I want it to be after each run:

1) a = [1,2,3]
   b = [4]
2) a = [1,2]
   b = [4,3]
3) a = [1]
   b = [4,3,2]
4) a = []
   b = [4,3,2,1]
5) a = [1,2,3,4]
   b = []

But after this fifth run it is giving me

a = [4,2]
b = [3,1]

And I cannot figure out why it is only applying to every other number in b.

Answer 1

This should work

 a = [1,2,3,4] b = [] for i in range(len(a)): b.append(a[-1]) a.pop() print a,b 

Answer 2

Your problem is caused by you removing elements that you're hopping over in the for loop)

Pointer is going as index 0, 1, 2, 3 but you're already removing the 0th element causing the pointer to go straight to 2 (which is now index 1 in remaining list)

to avoid it, you could change your code to:

for c in b:
    a.append(c)
for c in a:
    b.remove(c)

Answer 3

Here's the reason why you're getting a weird result:

    for c in b:
        a.append(c)
        b.remove(c)

You're changing list b as you're iterating over it. Thus things are not going to come out as you expect them to. Why don't you just do

b.reverse()
a = b
b = []

In the place of what you had before. So it'd be

a = [1,2,3,4]
b = []
def a_to_b(a, b):
    if not a:
        print('a:',a)        
        print('b:',b)
        b.reverse()
        a = b
        b = []
        print('a:',a)
        print('b:',b)
        return True
    else:
        top = a.pop()
        b.append(top)
        print('a:',a)
        print('b:',b)
        return True

Answer 4

def f(a, b):
    if a:
        b.append(a.pop())
    else:
        while b:
            a.append(b.pop())
    print 'a: %s' % a
    print 'b: %s' % b

>>> a = [1, 2, 3, 4]
>>> b = []
>>> f(a, b)
a: [1, 2, 3]
b: [4]

>>> f(a, b)
a: [1, 2]
b: [4, 3]

>>> f(a, b)
a: [1]
b: [4, 3, 2]

>>> f(a, b)
a: []
b: [4, 3, 2, 1]

>>> f(a, b)
a: [1, 2, 3, 4]
b: []

Answer 5

The problem is here:

for c in b:
        a.append(c)
        b.remove(c)

You cant remove objects from the middle of an interable without confusing the loop.

Heres what happens:

You have b=[4,3,2,1] and a=[] . You start the for loop and c is pointing to the first index of b, ie 4. You remove c from the list and put it in a .

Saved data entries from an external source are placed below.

Calculated properties

Calculations on a sheet of BN (space group P-6m2) (3 layers) with PBE yield an E_vac − E_CBM of 1.3 eV. Measurements on BN (cubic, F-43m) find an electron affinity of -0.3 eV. Calculations on hexagonal NbGe2 (space group No. 180) with PBE yield a bulk modulus B0 of 143 GPa.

We ran MS0 on Ca substituting for Mo in MoAs2 [C2/m] (1 in 12) and found that its DOS near EF (about ±0.4 eV) is 0.364 states/eV per atom.
We ran DFT-r2SCAN on Ag1 Al6(0 0 1) [I4/mmm] (13.7 Å thin film) and found that its E_surf is 1.25 J/m2.
We ran WC on Al5 Cd7 Mn2 [C2] and found that its DOS near EF (about ±0.4 eV) is 0.501 states/eV per atom, its spin polarisation of the electronic states near the Fermi level is -29.56 % and its maximum local spin moment is 2.735 μB.
When N1 O1 Sb1 Th2(1 0 0) [I-4m2] (10.0 Å thin film) is calculated with SCAN+rVV10 (remark: doubtful: it includes the strain energy of another functional's geometry), the E_surf is 1.65 J/m2.
When a neutral W vacancy (next to 3 Nb and 5 W) in NbW2 [P-3m1] (36-atom cell, Nb-rich) is calculated with DFT-PBEsol, the E_f is 4.15 eV.
When Al1 Cu1 La1 Si2 [I-4m2] is calculated with DFT-PBEsol (remark: without LO-TO splitting), the highest Γ-point phonon frequency is 378 1/cm.
We ran DFT-PBEsol on lithium at the copper position in L12 PtCu₃ (1-in-24 replacement) and found that its DOS near EF (about ±0.4 eV) is 0.480 states/eV per atom.
We ran BEEF-vdW on a (11-20)-cut slab of Au1 Ba3 (thickness ≈ 14 Å, Pd substituted for the outermost Au) and found that its DOS near EF (about ±0.2 eV) is 1.242 states/eV per atom.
An O atom (neighbours Zn at 2.08 Å (which has 4 O), In at 2.17 Å (5 O), In at 2.25 Å (6 O), In at 2.27 Å (6 O); 2.4 Å from the defect) at interstitial H (charge 0; as H on metal; nearest metals In at 2.4 Å, Zn at 2.7 Å, Zn at 2.8 Å, Zn at 3.0 Å and In at 3.1 Å) in amorphous In-Ga-Zn oxide (In:Ga:Zn = 3:1:2) was studied in LAK on r2SCAN geometries (remark: a learned potential made the glass; the structure isn't a minimum in HSE06; this form is never the stable one in HSE06), where its A_iso(¹⁷O) equals -30.2 MHz, its principal ¹⁷O hyperfine coupling constant of smallest magnitude equals -17.1 MHz, its ¹⁷O hyperfine principal value (intermediate in magnitude) equals -17.2 MHz and its largest-magnitude principal value of the ¹⁷O hyperfine tensor equals -56.1 MHz.
An O atom (neighbours Ga at 1.79 Å (which has 3 O), Zn at 1.94 Å (4 O), Zn at 1.96 Å (4 O); 3.13 Å from the defect) at an O vacancy (charge +1; the missing O was bonded to 1 Ga and 2 Zn; nearest metals Ga at 1.9 Å, Zn at 2.2 Å, Zn at 2.3 Å, Zn at 3.3 Å and Zn at 3.4 Å) in amorphous gallium zinc oxide with an atomic Ga:Zn ratio of 1:2 was studied in LAK on r2SCAN geometries (remark: not checked against measurements; a learned potential made the glass; this form is never the stable one in HSE06), where its A_iso(¹⁷O) equals -43.2 MHz, its principal ¹⁷O hyperfine coupling constant of smallest magnitude equals -33.7 MHz, its ¹⁷O hyperfine principal value (intermediate in magnitude) equals -34.2 MHz and its largest-magnitude principal value of the ¹⁷O hyperfine tensor equals -61.7 MHz.
Within LAK on r2SCAN geometries, an O atom (neighbours Zn at 2.04 Å (which has 4 O), Zn at 2.09 Å (4 O), Zn at 2.09 Å (4 O), In at 2.18 Å (5 O); 2.44 Å from the defect) at interstitial H (charge 0; as H on metal; nearest metals Zn at 1.7 Å, In at 2.2 Å, Zn at 2.5 Å, Ga at 2.8 Å and In at 3.1 Å) in amorphous InGaZnO4 of low density (5.24 g/cm³) (remark: a learned potential made the glass; the structure isn't a minimum in HSE06; this form is never the stable one in HSE06) is found to have an A_iso(¹⁷O) of -45.7 MHz, a principal ¹⁷O hyperfine coupling constant of smallest magnitude of -21.5 MHz, a ¹⁷O hyperfine principal value (intermediate in magnitude) of -21.8 MHz and a largest-magnitude principal value of the ¹⁷O hyperfine tensor of -93.8 MHz.

Simulation summary

* InGaZnO4 in a low-density amorphous state at 5.53 g/cm³, O atom (bonded to 1 In, 1 Ga and 1 Zn; to 1 In, 1 Ga and 2 Zn without the defect; 2.73 Å from the defect) at an O vacancy (charge +2; the missing O was bonded to 2 In and 1 Ga; nearest metals In at 2.4 Å, In at 2.5 Å, Ga at 2.9 Å, Ga at 3.0 Å and Zn at 3.1 Å): LAK on r2SCAN geometries (remark: such values missed their lab check; a learned potential made the glass) electric quadrupole coupling constant C_Q of the O-17 nucleus 4.40 MHz
* dissociative attachment process e + ZrH3Cl → Cl + ZrH3⁻ in the gas phase: B2GP-PLYP-D3(BJ)//ωB97X-D3(BJ) (remark: not checked against measurements; a ground state's spin is unsure) Eth (thermochemical, 0 K) 4.68 eV
* CH3CH2C(O)CCCHCHCH* + O* → CH3CH2C(O)CCCHCHC* + OH* on Mo(321): harmonic transition-state theory on rev-vdW-DF2 (remark: this method missed its lab check on barriers) log10 of the forward rate coefficient in s⁻¹ per surface site at 200 °C, for unit coverages of the reactants -0.8, log10 of the forward rate coefficient in s⁻¹ per surface site at 300 °C, for unit coverages of the reactants 1.7, log10 of the forward rate coefficient in s⁻¹ per surface site at 400 °C, for unit coverages of the reactants 3.4, common logarithm of the rate constant of the back reaction in s⁻¹ per site, at 300 °C and unit coverages 3.6
* gaseous BS, name: boron monosulfide: ωB97M-V//ωB97X-D3(BJ) (remark: not checked against measurements) IE_v 11.22 eV, adiabatic ionization energy 11.05 eV, EA_v 2.30 eV, VDE of the anion 2.51 eV
* Ir(111) surface with a 1/4 ML (2×2) oxygen overlayer in fcc hollow sites, surface Ir atom (bonded to H and 9 Ir; 1.2 Å below the adsorbate-free surface's top heavy atom; one of 2 alike) beside intact adsorbed SiMe2(NMe2)2, coverage 0.98 per nm²: r2SCAN ΔSCF on r2SCAN+rVV10 geometries (remark: its lab check passed, but had no case like this) Ir 4f7/2 core-level binding energy (CLBE, Fermi-level reference, aligned to one measured peak) 60.27 eV, Ir 4f7/2 relative binding energy (substrate line set to zero) -0.54 eV, initial-state contribution to the Ir 4f7/2 core-level shift relative to the substrate peak -0.57 eV, Ir 4f7/2 core-level shift from the substrate line (final-state part only) 0.03 eV
* monoclinic HfO2 (space group P21/c), interstitial Ni, charge +2, no free-carrier scattering, 1e20 defects/cm³, averaged over directions: PBEsol (partly with r2SCAN force constants) + T-matrix and Boltzmann transport (remark: the same calculation in r2SCAN missed its lab check on dopants that give free carriers; the defect's scattering is probably a little low; the host's anharmonic force constants fit less well than usual) κL at 200 K 17.3 W/(m K), κL at 400 K 8.57 W/(m K), κL at 600 K 5.91 W/(m K)
* 4H-SiC (space group P63mc), (N_i–P_C) defect complex, in its lowest form at each charge: DD-r2SCAN (remark: not checked against measurements) lowest principal value of the force dipole tensor at defect charge q = 0 (positive when it dilates the crystal) 20.8 eV, intermediate eigenvalue of the elastic dipole tensor in charge state 0 (positive for lattice expansion) 25.8 eV, maximum eigenvalue of the elastic dipole tensor Pij for q = 0 (positive = expansive) 48.3 eV
* Ge-H scission by F⁻(aq) (SiGe model cluster: Ge(SiH3)2(OH)-H), 3 further explicit waters, etchant at 1 mol/L, associative path: ωB97M-V/SMD//B3LYP-D4 (remark: this method missed its lab check; the change with temperature is unreliable; ωB97M-V's barriers for Ge and SiGe are far above those from measured etch rates) ΔG‡ at 80 °C (maximum rise in G from the reactants or any prior minimum) 156.4 kJ mol⁻¹, log10 of the pseudo-first-order Eyring rate constant per bond in s⁻¹ at 80 °C and 1 mol/L etchant -10.3
* the reaction NH2NH* → NH2* + NH* on Cu(111): harmonic transition-state theory on rev-vdW-DF2 (remark: this method missed its lab check on barriers) log10(kf/s⁻¹) at 200 °C 4.2, log10(kf/s⁻¹) at 300 °C 5.9, log10(kf/s⁻¹) at 400 °C 7.1, common logarithm of the rate constant of the back reaction in s⁻¹ per site, at 300 °C and unit coverages -0.5
* wurtzite Al0.75Sc0.25N with Ga on 16.7% of the cation sites, (0001) film at -3% biaxial strain, one quasi-random Al28Sc12Ga8N48 cell, lowest unconstrained path found for polarization reversal in 48 formula units: HSE06 on r2SCAN+rVV10 geometries (remark: not checked against measurements) switching barrier Eb 89.4 meV per formula unit
* Ru(CH3) on Ru(0001): r2SCAN+rVV10//rev-vdW-DF2 (remark: the same calculation in rev-vdW-DF2 missed its lab check) formation energy referenced to solid Ru and gas-phase CH4 and H2 1.38 eV
* NH3 adsorbed on Rh(111) precovered with 2.0 CH2CHCH2 per nm², 1.01 nm² cell: rev-vdW-DF2 shortest interfacial N–Rh bond, adsorbate N to surface Rh 2.15 Å, nitrogen–hydrogen bond length in the adsorbate 1.02 Å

Now you have b = [3,2,1] and a=[4] like you expect.

When you try to start the next loop, your index is incremented ( c is now pointing at the 2nd element) but the problem is you've messed with the structure of the iterable. So the loop removes c like its supposed to, but c=2 , not 3 like you are expecting.

Now you have a=[4,2] and b=[1,3] and when the loop checks for index 3, it finds that b is only has 2 elements so it exits.